What did you get after expanding it out?

 

[NewtonianAlch]

After expanding and simplifying somewhat:

1 + 5ic - 10c$^{2}$ - 10ic$^{3}$ + 5c$^{4}$ + ic$^{5}$

 

[micromass]

OK, that value is supposed to be real. So the terms with i should vanish. What does that give you?

 

[NewtonianAlch]

1 - 10c$^{2}$ + 5c$^{4}$...

Ah, so now I just factorise and solve?

 

[micromass]

1 - 10c$^{2}$ + 5c$^{4}$...

What do you mean by this?

 

[NewtonianAlch]

What do you mean by this?

5c^4 - 10c^2 + 1 = 0

 

[micromass]

5c^4 - 10c^2 + 1 = 0

Why should that be true?? Does that force (1+ic)⁵ to be real?

 

[NewtonianAlch]

I'm not too sure, if we solved for c this way, and substitute back into the original equation, then it should return a real value; i.e. no i component

I just tried it in Maple and it returns a value with no i component.

 

[SammyS]

5c^4 - 10c^2 + 1 = 0

You switched some coefficients around.

That should be c⁴ - 10c² + 5 = 0, if post #3 is correct.

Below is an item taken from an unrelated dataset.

First-principles data

At the DFT (r2SCAN) level, the (100) surface plane of Ca2ScCu9 (C2/m) (slab thickness = 8.2 Å) shows a mean distance to the closest neighbouring atom of 2.525 Å, a slab thickness between the outermost nuclei of 7.361 Å and a minimum interatomic distance of 2.351 Å.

Completing the square should help with factoring.

 

[NewtonianAlch]

You switched some coefficients around.

That should be c⁴ - 10c² + 5 = 0, if post #3 is correct.

Completing the square should help with factoring.

I can't see how those values switched around.

In the post #3, c⁴ had a coefficient of 5.

 

[SammyS]

After expanding and simplifying somewhat:

1 + 5ic - 10c$^{2}$ - 10ic$^{3}$ + 5c$^{4}$ + ic$^{5}$

I can't see how those values switched around.

In the post #3, c⁴ had a coefficient of 5.

Here are the terms with 1 .

5ic - 10ic$^{3}$+ ic$^{5}$

Factoring out ci gives:

5 - 10c$^{2}$+ c$^{4}$

 

[NewtonianAlch]

I am really confused now. I thought that since we're only interested in the real terms here, any terms with the i component can just be canceled out; hence leaving us with all the real terms, which is why I said

5c^4 - 10c^2 + 1

I'm not sure what you mean by here are the terms with 1.

 

[micromass]

When is a+bi real??

 

[NewtonianAlch]

When is a+bi real??

When b = 0.

 

[micromass]

When b = 0.

OK, so when is $$1 + 5ic - 10c^2 - 10ic^3 + 5c^4 + ic^5$$ real?

 

[NewtonianAlch]

I am tempted to say when c = 0, but c $\neq$ 0 according to the question.

 

[NewtonianAlch]

Oh hang on, I separated them out.

When c^5 - 10c^3 +5c = 0?

 

[micromass]

Note that

$$1 + 5ic - 10c^2 - 10ic^3 + 5c^4 + ic^5=(1 - 10c^2 + 5c^4)+ i(5c - 10c^3 + c^5)$$

Do you see it now?

 

[micromass]

Oh hang on, I separated them out.

When c^5 - 10c^3 +5c = 0?

Yes! So, you're given that $(1+ic)^5$ is real. You've shown that this is equivalent to saying that

$$c^5-10c^3+5c=0$$

Now you can factor this equation.

 

[NewtonianAlch]

Hmm, that's an interesting question. Thanks for your help. I'm going to try that out now!